* [Required work]: Scan the records below for the line with "## KRbCa<sub>2</sub>As<sub>2</sub> [P4mm]" and the line with "First-principles data". Repeat those two lines and every line between them exactly, and nothing else.

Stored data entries

* * * * *

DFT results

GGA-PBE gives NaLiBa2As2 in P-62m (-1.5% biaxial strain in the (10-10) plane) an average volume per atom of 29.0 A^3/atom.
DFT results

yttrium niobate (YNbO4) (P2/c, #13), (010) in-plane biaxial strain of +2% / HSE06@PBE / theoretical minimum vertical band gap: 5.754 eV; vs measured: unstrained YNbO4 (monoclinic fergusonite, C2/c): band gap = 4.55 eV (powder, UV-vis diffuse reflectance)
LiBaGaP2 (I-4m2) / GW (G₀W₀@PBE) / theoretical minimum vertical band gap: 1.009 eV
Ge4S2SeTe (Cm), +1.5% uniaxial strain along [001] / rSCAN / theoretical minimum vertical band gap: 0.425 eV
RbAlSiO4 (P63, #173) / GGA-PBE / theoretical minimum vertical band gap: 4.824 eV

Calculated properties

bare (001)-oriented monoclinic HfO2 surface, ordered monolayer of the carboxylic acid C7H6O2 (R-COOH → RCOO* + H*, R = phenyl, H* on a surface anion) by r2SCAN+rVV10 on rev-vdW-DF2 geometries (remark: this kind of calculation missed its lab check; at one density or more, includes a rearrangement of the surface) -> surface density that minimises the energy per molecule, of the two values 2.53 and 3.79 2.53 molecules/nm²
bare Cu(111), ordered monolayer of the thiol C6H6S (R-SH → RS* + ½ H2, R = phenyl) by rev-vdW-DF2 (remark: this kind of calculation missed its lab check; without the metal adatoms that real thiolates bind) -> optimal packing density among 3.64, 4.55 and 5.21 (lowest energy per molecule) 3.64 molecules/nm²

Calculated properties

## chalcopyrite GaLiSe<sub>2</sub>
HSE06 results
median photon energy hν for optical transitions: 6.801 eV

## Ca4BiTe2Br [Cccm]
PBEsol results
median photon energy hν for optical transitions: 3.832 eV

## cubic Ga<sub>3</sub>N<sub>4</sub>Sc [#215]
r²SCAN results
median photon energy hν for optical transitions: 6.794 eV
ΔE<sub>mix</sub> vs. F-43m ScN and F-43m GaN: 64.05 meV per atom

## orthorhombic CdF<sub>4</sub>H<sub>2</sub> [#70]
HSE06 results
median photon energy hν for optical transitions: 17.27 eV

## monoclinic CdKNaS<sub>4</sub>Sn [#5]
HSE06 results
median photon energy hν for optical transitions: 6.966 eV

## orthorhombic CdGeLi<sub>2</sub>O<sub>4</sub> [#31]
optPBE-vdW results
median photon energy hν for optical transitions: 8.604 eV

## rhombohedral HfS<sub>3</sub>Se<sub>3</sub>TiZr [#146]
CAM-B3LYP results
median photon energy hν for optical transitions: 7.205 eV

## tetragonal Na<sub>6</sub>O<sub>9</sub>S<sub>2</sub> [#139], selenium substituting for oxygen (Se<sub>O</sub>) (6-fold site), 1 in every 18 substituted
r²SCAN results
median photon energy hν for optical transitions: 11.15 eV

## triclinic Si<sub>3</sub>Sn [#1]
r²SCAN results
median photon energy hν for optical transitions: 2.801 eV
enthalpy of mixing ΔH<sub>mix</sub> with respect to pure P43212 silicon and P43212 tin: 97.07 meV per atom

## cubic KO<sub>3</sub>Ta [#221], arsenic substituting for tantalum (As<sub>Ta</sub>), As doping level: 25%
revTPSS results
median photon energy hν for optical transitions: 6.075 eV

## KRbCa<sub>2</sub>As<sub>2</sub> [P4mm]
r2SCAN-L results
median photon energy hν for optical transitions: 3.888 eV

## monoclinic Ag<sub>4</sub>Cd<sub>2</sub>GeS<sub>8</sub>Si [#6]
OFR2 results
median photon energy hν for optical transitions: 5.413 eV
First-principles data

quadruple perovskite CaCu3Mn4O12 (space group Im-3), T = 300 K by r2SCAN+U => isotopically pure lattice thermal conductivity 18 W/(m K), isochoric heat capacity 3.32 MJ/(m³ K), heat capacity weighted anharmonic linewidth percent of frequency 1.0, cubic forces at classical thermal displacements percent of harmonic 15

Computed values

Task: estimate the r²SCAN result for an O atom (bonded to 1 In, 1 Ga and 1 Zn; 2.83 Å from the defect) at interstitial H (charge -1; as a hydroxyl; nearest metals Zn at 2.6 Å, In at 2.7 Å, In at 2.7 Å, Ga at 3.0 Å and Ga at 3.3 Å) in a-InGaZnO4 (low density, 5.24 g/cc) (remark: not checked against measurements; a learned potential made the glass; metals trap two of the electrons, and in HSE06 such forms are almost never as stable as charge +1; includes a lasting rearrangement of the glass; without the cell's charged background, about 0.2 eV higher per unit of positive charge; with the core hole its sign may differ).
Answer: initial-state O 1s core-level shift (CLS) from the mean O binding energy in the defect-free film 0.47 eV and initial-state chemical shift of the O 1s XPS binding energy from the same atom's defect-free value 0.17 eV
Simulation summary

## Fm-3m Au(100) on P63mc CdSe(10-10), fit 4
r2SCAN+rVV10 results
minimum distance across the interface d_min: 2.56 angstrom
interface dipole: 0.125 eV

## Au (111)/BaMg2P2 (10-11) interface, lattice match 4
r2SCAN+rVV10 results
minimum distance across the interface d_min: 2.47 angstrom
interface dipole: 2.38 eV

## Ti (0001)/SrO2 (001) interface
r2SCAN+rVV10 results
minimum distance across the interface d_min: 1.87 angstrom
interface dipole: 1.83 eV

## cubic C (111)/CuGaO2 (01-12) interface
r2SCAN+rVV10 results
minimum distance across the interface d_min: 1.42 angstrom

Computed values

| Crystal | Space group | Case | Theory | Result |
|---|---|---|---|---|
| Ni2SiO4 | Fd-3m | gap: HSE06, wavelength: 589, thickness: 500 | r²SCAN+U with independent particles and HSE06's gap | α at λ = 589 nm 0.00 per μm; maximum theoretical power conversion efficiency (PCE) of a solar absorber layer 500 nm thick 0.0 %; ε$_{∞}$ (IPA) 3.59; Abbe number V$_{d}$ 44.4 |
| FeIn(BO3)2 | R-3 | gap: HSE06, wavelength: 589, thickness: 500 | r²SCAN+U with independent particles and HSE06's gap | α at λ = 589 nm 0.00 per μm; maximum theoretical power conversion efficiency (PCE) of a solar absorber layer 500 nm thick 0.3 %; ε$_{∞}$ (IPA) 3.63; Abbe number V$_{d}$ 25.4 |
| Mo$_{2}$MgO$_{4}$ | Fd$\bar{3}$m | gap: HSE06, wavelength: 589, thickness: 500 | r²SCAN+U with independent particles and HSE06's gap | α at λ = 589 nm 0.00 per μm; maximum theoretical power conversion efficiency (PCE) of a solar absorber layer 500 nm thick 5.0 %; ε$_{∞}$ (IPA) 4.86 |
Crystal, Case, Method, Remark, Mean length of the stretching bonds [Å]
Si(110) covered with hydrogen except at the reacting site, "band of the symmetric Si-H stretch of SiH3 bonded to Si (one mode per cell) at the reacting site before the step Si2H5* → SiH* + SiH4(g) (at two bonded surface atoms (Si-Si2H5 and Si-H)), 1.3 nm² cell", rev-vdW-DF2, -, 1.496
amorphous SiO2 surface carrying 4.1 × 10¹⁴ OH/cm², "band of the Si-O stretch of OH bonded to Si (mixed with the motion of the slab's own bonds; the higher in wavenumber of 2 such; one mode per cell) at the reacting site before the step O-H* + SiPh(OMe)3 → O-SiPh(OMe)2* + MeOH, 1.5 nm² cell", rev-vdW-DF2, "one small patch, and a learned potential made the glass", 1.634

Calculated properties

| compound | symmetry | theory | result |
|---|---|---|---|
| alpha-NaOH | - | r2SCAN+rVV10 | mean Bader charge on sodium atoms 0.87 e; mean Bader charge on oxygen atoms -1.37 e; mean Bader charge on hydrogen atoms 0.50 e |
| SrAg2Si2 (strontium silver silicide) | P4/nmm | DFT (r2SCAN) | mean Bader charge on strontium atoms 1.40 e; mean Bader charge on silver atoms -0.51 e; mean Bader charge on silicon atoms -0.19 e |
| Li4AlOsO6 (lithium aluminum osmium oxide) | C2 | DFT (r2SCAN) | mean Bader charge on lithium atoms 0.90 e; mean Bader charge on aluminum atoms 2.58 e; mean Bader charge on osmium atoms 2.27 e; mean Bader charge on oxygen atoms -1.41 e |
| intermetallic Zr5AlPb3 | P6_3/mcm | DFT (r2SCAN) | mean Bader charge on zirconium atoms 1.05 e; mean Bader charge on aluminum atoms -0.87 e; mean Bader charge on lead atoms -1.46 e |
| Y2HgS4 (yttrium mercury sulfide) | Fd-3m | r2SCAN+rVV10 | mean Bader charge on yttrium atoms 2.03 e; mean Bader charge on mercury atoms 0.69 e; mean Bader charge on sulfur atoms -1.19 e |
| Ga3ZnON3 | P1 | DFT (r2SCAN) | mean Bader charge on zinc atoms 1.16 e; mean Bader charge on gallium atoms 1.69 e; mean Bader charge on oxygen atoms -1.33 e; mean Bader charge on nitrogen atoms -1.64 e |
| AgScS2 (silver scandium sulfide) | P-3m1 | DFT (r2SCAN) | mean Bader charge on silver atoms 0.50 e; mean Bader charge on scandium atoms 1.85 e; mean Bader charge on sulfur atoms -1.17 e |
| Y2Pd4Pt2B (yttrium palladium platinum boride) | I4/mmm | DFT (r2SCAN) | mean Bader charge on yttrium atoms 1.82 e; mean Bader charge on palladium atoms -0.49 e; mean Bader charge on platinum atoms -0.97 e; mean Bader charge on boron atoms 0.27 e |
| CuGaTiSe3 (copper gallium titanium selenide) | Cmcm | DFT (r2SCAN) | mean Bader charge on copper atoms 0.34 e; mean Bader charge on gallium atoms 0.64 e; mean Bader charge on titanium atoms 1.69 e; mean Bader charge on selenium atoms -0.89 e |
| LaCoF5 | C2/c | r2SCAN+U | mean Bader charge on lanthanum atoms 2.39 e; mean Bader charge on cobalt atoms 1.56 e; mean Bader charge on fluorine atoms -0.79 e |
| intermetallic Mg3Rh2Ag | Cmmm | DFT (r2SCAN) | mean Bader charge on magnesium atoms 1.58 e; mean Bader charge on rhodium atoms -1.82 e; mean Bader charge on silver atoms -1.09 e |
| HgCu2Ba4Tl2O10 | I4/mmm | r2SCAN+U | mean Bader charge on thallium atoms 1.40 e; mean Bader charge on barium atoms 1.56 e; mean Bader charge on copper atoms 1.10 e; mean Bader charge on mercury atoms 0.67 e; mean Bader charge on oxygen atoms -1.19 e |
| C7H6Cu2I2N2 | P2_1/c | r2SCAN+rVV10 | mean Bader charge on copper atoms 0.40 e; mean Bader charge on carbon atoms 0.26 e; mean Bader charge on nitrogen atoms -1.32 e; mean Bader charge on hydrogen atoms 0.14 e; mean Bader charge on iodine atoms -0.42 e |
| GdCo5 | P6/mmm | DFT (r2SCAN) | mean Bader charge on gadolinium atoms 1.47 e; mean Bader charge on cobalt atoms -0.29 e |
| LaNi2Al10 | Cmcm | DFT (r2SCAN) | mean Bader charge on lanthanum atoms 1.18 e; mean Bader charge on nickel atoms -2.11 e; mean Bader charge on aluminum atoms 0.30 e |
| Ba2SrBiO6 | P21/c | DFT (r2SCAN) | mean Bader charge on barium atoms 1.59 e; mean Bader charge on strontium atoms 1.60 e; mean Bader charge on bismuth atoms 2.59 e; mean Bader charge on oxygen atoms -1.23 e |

* * * * *

* [Final answer]:
## KRbCa<sub>2</sub>As<sub>2</sub> [P4mm]
r2SCAN-L results
median photon energy hν for optical transitions: 3.888 eV

## monoclinic Ag<sub>4</sub>Cd<sub>2</sub>GeS<sub>8</sub>Si [#6]
OFR2 results
median photon energy hν for optical transitions: 5.413 eV
First-principles data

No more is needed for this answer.